What to do -
A: Using the text on the client intelligence system, explain in one or two sentences why a content source counts as internal or as external.
B: Does each of these statements agree with the text on the client intelligence system? Reply yes or no to each and quote the words that decide it.
(i) FIG. 4 shows a content item after it has gone through the scoring phase.
(ii) The listing of relevant content items is tailored to the individual user.
(iii) The supported devices preferably include cellular phones.
C: Answer these short questions from the text on the client intelligence system, marking the answers in the same way.
(i) Which figure provides a representation of an event rule set?
(ii) Which phase produces the data output represented in FIG. 10?
(iii) What reference number is given to the network connections?

Source document -
○ ○ ○ ○ ○ ○ ○

BRIEF DESCRIPTION OF THE DRAWINGS

[0015] The forgoing and other objects, aspects, and advantages will be better understood from the following detailed description of a preferred embodiment of the invention with reference to the drawings, in which:

[0016] FIG. 1 is a high-level view of the client intelligence system relative to a preferred set of content sources and end-user interface devices.

[0017] FIG. 2 is a high-level block diagram of the client intelligence system as implemented in a preferred embodiment of the present invention.

[0018] FIG. 3 is a data processing flow diagram illustrating the core segments and processing phases of the content mining system as implemented in a preferred embodiment of the present invention.

[0019] FIG. 4 is an example of a content item, as initially received by the content mining system.

[0020] FIG. 5 provides a representation of the content item example of FIG. 4 as processed through the standardization phase of the content mining system as implemented in a preferred embodiment of the present invention.

[0021] FIG. 6 provides a representation of an authority file data appropriate for use in the further processing of the content item example of FIG. 4 as implemented in a preferred embodiment of the present invention.

[0022] FIG. 7 provides a representation of the data output from the term recognition phase of the content mining system as implemented in a preferred embodiment of the present invention.

[0023] FIG. 8 provides a representation of an event rule set appropriate for use in the further processing of the content item example of FIG. 4 as implemented in a preferred embodiment of the present invention.

[0024] FIG. 9 provides a representation of the data output from the event classification phase of the content mining system as implemented in a preferred embodiment of the present invention.

[0025] FIG. 10 provides a representation of the data output from the evidence resolution phase of the content mining system as implemented in a preferred embodiment of the present invention.

[0026] FIG. 11 provides a representation of the data output from the scoring phase of the content mining system as implemented in a preferred embodiment of the present invention.

[0027] FIG. 12 is a block diagram showing the preferred modules of the master and local knowledge bases as well as the interrelationship between them as implemented in accordance with a preferred embodiment of the present invention.

[0028] FIG. 13 is a block diagram of the preferred common components included in a knowledge module as implemented in accordance with a preferred embodiment of the present invention.

DETAILED DESCRIPTION OF THE INVENTION

[0029] FIG. 1 provides a high-level block diagram of the overall environment 10 within which the client intelligence system 12 preferably operates. A multiplicity of content sources 14, including internal sources, defined as sources located within an enterprise or other organization, and external sources, defined as sources located outside of the enterprise organization typically including web sites, news feeds, subscription services, deliver or provide content to the client intelligence system 12 through the appropriate network connections 16. Various content units, as received from the content sources 14, are processed by the client intelligence system 12 to ultimately produce, personalized for each user, a listing of determined relevant content items. Preferably, the client intelligence system 12 supports a flexible user interface that allows access through any of a range of supported devices, including desktop 18 and laptop 20 personal computers, appropriately configured personal digital assistants 22 and other wireless devices, and appropriately configured cellular phones 24, all with connections to the client intelligence system 12 completed through any necessary and appropriate combination of the conventional wired and wireless telecommunications networks.

○ ○ ○ ○ ○ ○ ○

Dataset -
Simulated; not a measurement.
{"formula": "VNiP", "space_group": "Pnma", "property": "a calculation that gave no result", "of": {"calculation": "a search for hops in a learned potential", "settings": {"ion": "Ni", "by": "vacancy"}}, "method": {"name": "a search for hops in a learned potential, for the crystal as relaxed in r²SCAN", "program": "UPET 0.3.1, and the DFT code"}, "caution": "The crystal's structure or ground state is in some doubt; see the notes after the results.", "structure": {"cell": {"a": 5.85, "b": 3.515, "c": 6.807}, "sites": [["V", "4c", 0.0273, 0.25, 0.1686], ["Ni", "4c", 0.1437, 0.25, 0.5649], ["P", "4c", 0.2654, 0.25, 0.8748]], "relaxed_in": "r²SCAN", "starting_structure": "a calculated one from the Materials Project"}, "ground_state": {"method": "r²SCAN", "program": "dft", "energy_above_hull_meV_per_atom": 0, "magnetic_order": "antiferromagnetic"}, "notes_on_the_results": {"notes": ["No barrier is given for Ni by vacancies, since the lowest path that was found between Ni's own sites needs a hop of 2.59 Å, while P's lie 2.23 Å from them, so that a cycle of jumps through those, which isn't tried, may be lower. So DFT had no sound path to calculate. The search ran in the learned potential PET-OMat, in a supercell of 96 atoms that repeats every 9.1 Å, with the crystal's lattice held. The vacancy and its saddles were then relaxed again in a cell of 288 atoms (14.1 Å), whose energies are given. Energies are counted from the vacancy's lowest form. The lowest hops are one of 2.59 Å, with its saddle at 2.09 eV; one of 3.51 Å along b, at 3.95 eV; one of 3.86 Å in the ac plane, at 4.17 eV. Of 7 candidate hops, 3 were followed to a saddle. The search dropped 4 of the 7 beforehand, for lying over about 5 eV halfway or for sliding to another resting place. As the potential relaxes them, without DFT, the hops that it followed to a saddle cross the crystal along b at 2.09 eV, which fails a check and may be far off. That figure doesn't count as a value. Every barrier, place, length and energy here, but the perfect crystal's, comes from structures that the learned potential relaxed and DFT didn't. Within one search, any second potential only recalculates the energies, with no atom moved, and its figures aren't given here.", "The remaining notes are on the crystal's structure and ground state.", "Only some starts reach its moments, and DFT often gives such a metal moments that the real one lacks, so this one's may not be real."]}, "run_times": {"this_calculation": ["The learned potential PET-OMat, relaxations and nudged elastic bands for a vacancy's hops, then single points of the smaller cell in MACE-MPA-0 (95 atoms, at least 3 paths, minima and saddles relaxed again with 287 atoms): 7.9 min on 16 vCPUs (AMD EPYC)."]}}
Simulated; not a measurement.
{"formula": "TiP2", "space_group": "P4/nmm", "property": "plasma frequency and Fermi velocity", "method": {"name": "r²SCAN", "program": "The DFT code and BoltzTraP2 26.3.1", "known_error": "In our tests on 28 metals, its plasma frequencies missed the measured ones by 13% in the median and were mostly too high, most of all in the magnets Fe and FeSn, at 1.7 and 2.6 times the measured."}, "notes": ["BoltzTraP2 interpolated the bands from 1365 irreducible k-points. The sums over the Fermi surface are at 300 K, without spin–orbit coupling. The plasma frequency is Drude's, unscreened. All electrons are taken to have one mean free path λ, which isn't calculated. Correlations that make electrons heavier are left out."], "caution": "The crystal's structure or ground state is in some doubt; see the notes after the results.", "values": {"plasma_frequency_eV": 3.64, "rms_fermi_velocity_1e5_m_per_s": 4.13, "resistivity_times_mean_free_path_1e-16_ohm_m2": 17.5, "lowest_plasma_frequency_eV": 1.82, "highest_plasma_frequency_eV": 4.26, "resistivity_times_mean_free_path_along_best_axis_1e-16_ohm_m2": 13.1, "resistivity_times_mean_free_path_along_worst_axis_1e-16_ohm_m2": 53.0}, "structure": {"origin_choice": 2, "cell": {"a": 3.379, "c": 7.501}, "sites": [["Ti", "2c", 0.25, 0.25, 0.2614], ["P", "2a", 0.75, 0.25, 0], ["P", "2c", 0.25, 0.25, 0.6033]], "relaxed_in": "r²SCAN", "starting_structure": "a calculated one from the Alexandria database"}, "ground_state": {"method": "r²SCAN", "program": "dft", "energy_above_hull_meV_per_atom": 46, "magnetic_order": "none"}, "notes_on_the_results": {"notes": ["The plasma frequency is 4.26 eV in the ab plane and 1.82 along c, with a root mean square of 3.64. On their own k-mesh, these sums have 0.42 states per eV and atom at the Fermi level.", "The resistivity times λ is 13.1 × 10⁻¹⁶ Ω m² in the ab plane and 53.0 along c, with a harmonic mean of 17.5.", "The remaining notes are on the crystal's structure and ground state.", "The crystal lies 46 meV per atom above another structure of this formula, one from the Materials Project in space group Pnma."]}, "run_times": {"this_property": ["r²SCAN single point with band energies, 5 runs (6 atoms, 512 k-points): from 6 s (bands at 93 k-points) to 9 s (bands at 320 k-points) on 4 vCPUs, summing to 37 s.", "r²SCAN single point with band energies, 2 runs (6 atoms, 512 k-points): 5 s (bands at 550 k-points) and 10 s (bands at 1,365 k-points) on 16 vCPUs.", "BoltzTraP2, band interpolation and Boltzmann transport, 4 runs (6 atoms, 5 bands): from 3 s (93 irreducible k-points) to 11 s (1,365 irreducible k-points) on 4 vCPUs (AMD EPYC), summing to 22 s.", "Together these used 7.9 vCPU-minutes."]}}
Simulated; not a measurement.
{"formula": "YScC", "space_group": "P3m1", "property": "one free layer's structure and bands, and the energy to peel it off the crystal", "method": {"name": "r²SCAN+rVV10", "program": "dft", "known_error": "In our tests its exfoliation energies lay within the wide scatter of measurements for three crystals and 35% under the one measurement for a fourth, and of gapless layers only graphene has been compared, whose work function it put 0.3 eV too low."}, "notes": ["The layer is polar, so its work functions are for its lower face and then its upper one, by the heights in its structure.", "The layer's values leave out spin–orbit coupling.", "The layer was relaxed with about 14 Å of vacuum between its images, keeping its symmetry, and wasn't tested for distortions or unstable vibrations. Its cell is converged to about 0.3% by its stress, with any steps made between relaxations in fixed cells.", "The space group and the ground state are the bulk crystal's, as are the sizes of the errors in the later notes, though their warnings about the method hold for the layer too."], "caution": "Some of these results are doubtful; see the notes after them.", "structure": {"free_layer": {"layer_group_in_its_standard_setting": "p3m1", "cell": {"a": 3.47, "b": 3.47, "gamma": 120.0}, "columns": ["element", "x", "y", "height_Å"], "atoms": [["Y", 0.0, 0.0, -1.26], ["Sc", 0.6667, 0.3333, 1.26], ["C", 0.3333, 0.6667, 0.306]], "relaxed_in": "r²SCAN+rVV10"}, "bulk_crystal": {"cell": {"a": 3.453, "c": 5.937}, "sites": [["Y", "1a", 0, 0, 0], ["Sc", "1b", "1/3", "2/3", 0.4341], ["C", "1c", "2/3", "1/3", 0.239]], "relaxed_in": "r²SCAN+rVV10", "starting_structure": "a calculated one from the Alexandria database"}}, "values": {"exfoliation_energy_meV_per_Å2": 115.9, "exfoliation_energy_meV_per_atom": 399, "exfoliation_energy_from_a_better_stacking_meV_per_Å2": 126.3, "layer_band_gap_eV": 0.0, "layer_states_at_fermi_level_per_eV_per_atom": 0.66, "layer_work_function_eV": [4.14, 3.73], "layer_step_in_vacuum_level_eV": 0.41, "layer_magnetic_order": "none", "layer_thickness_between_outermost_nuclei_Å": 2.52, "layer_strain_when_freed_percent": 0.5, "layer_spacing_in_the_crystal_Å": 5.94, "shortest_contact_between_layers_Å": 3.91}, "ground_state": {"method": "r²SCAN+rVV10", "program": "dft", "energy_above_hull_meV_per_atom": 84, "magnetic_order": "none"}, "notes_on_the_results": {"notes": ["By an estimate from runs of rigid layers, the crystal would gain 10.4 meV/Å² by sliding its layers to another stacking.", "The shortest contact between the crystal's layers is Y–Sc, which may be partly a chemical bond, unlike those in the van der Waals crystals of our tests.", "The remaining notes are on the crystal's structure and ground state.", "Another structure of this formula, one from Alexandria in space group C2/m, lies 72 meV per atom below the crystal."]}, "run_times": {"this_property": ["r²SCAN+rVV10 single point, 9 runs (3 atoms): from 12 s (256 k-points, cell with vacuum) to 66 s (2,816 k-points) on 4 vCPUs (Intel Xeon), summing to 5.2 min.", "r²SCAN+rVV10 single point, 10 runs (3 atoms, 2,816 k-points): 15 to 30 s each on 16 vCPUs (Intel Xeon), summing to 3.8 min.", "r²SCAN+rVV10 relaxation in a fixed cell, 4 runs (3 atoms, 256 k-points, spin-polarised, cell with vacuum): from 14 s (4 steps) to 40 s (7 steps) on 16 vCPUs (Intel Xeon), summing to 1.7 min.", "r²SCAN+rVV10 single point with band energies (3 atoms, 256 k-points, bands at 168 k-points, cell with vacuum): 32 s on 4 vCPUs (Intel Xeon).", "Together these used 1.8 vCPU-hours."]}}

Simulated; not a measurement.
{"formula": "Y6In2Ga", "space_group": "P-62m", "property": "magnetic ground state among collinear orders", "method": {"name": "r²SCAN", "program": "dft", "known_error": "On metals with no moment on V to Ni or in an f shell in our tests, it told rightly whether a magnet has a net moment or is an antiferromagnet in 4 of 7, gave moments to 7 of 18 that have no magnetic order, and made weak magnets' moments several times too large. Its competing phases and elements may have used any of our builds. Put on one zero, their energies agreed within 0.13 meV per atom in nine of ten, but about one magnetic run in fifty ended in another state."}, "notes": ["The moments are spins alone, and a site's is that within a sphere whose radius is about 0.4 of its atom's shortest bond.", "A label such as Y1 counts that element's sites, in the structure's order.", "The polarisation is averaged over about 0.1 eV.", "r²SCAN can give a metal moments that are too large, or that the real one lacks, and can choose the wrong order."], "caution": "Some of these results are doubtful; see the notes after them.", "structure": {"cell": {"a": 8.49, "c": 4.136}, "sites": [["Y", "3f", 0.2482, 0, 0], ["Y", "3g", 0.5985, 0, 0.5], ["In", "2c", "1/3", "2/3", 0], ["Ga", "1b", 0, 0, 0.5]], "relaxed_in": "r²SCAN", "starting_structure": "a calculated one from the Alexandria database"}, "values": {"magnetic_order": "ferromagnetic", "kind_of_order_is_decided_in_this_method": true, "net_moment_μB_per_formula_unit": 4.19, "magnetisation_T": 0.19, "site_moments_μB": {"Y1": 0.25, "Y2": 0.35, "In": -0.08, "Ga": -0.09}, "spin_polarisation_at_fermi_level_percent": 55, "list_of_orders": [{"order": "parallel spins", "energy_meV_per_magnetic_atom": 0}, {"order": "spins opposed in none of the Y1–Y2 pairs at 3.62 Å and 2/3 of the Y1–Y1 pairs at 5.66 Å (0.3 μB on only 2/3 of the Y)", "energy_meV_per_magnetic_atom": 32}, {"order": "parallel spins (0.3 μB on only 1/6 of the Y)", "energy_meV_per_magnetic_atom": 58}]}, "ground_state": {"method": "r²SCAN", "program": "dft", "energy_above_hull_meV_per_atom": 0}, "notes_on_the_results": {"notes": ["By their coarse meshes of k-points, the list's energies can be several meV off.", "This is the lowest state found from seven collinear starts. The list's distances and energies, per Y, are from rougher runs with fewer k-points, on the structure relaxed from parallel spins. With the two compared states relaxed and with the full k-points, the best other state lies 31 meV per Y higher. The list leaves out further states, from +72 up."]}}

○ ○ ○ ○ ○ ○ ○

Your written answers -
A: A source counts as internal because it is located within an enterprise or other organization. It counts as external because it is located outside of the enterprise organization, typically as a web site, news feed or subscription service.

B:
(i) No: "as initially received by the content mining system".
(ii) Yes: "personalized for each user".
(iii) Yes: "appropriately configured cellular phones 24".

C:
(i) FIG. 8.
(ii) The evidence resolution phase.
(iii) 16.